With today’s games, you map player intent into onscreen behavior using a game controller or mouse. That results in novel experiences. But the game developer doesn’t know how the player is enjoying the game or what is their emotional state.

“If we could start tapping into that, we could tap into a whole wealth of data,” he said.

portal 2He said Valve has conducted experiments in which it has measured players’ sweat and correlated that to their level of arousal while playing. It then fed that data into Left4Dead and tried to modify the play experience so it was more fun. Valve also ran an experiment in which the player had four minutes to shoot 100 enemies. If they were calm, the game would progress normally. If they got aroused or nervous, the game would move more quickly, and they would have less time to shoot the enemies.

He also said Valve did research on eye-tracking as well, since you can move your eyes much faster than your hands. It created a version of Portal 2 that you could control with your eyes. The eye-controls worked well, but decoupling aiming and viewpoint helps the overall experiment. That’s like tracking the difference between where your eyes are looking and where your head is facing.

“It’s still experimental, but it worked pretty well, and we were pleased with that,” he said.

The physiological signals can convey information about whether the gamer is angry, afraid, energetic, engaged, jubilant, happy, sad, bored, fatigued, passive, relaxed, or content. Beyond sweat and eye-tracking, you can measure things like heart rate, facial expression, brain waves (electroencephalography, or EEGs), pupil dilation, body temperature, and other things.

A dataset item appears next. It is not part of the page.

[-9.72, -6.81, 43.17], [-12.36, -5.05, 41.34], [-9.64, -8.56, 41.32], [-9.8, -5.06, 41.32], [-9.72, -3.28, 39.52], [-12.36, -6.81, 39.5], [-7.07, -6.81, 39.5], [-9.71, -6.81, 39.47], [-9.8, -5.03, 37.68], [-9.63, -8.6, 37.68], [-12.36, -5.05, 37.66], [-9.72, -3.28, 35.76], [-6.99, -6.83, 35.74], [-12.44, -6.79, 35.74], [-7.07, -5.04, 33.95], [-9.71, -8.58, 33.92], [-9.72, -5.05, 33.92], [-7.07, -8.58, 33.9], [-12.44, -6.83, 32.1], [-6.99, -6.79, 32.1], [-9.71, -3.28, 32.08], [-7.06, -5.1, 30.15], [-9.6, -5.05, 30.1], [-9.83, -8.59, 30.1], [-9.83, -6.91, 28.25], [-7.12, -6.81, 28.24], [-12.42, -6.75, 28.26], [-9.95, -10.34, 28.27], [-10.3, -8.6, 26.46], [-9.41, -4.92, 26.53], [-12.6, -7.37, 25.73], [-4.43, -3.28, 46.62], [-6.86, -3.29, 46.92], [-2.0, -3.27, 46.92], [-7.08, -1.51, 45.13], [-4.42, -1.46, 45.01], [-4.44, -5.1, 45.01], [-7.07, -5.05, 45.12], [-1.88, -3.29, 43.25], [-6.98, -3.27, 43.25], [-4.43, -3.28, 43.17], [-7.07, -1.51, 41.34], [-4.35, -5.03, 41.32], [-4.51, -1.53, 41.32], [-9.72, -10.35, 39.52], [-7.07, -3.28, 39.5], [-1.79, -3.28, 39.5], [-4.43, -3.28, 39.47], [-4.52, -1.49, 37.68], [-4.35, -5.07, 37.68], [-7.07, -1.51, 37.66], [-9.72, -10.35, 35.76], [-1.7, -3.3, 35.74], [-7.16, -3.26, 35.74], [-1.78, -1.51, 33.95], [-4.43, -5.05, 33.92], [-4.43, -1.51, 33.92], [-12.36, -5.04, 33.9], [-7.16, -3.3, 32.1], [-1.7, -3.26, 32.1], [-9.71, -10.35, 32.08], [-1.76, -1.44, 30.2], [-4.33, -1.48, 30.19], [-4.51, -5.15, 30.13], [-4.37, -3.29, 28.53], [-1.69, -3.38, 28.56], [-6.9, -3.33, 28.33], [-4.51, -6.97, 28.28], [-3.92, -4.95, 26.52], [-4.31, -1.62, 26.52], [-6.88, -5.07, 26.27], [-15.0, -10.35, 46.62], [-6.86, -10.36, 46.92], [-12.58, -10.34, 46.92], [-7.08, -8.58, 45.13], [-4.42, -8.53, 45.01], [-9.73, -1.56, 45.01], [-1.79, -1.51, 45.12], [-12.45, -10.36, 43.25], [-6.98, -10.34, 43.25], [-15.0, -10.35, 43.17], [-7.07, -8.58, 41.34], [-9.64, -1.49, 41.32], [-4.51, -8.6, 41.32], [-4.43, -6.81, 39.52], [-7.07, -10.35, 39.5], [-12.36, -10.35, 39.5], [-15.0, -10.35, 39.47], [-4.52, -8.56, 37.68], [-9.63, -1.53, 37.68], [-7.07, -8.58, 37.66], [-4.43, -6.81, 35.76], [-12.28, -10.37, 35.74], [-7.16, -10.33, 35.74], [-12.36, -8.58, 33.95], [-9.71, -1.51, 33.92], [-4.43, -8.58, 33.92], [-7.07, -1.51, 33.9], [-7.16, -10.36, 32.1], [-12.28, -10.33, 32.1], [-4.43, -6.81, 32.08], [-12.39, -8.61, 30.16], [-4.39, -8.57, 30.17], [-9.78, -1.47, 30.26], [-14.93, -10.34, 28.35], [-12.42, -10.49, 28.58], [-7.12, -10.43, 28.22], [-9.49, -3.16, 28.46], [-9.82, -1.51, 26.63], [-14.76, -8.67, 26.51], [-1.74, -1.86, 26.71]], "largest_force_eV_per_A": 0.023}, "notes_on_the_results": {"known_limit": "The crystals have begun to react or mix, which the values include, where atoms have lost at least half of their shortest bonds to their own crystal and are bonded to the other: 1 O of SrSb₂O₆ (from Sb to Sc). Our DFT code often warns that a k-mesh, which is shifted off Γ, lacks the crystal's symmetry. For 107 bulk crystals with that warning, the HSE06 gaps were within 0.1 eV of VASP's. Its effect on the slabs is untested.", "warnings": ["The joined cell has rearranged, moving an atom of Sc in Sc₂S₃ by 1.4 Å, and another search could end elsewhere."]}, "run_times": ["structure search with the learned potential PET-MAD and D3 (264 atoms): 763 s on 16 vCPUs (AMD EPYC).", "r²SCAN+rVV10 potentials and edges of a bulk crystal in our DFT code, 2 runs (9 to 20 atoms): 5 to 6 s each on 16 vCPUs (AMD EPYC).", "HSE06 band edges of a bulk crystal in our DFT code (9 atoms): 9 s on 16 vCPUs (AMD EPYC).", "HSE06 band edges of a bulk crystal in our DFT code (20 atoms): 10 s on 60 vCPUs (AMD EPYC).", "r²SCAN+rVV10 relaxation of a slab in our DFT code, 3 runs (120 to 264 atoms): 68 to 1,048 s each on 16 vCPUs (AMD EPYC, Intel Xeon).", "r²SCAN+rVV10 single point of a slab in our DFT code, 3 runs (120 to 264 atoms): 55 to 259 s each on 16 vCPUs (AMD EPYC)."]}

Once the developers gets this kind of feedback, they can proceed to better matchmaking in multiplayer games or better profiling of gamers. Players can spectate competitive matches in a more entertaining way, and playtesting can become easier. The data is much more exact than asking someone in a postgame interview about how they felt while playing. Game creators can also do a better job creating peaks and valleys in games.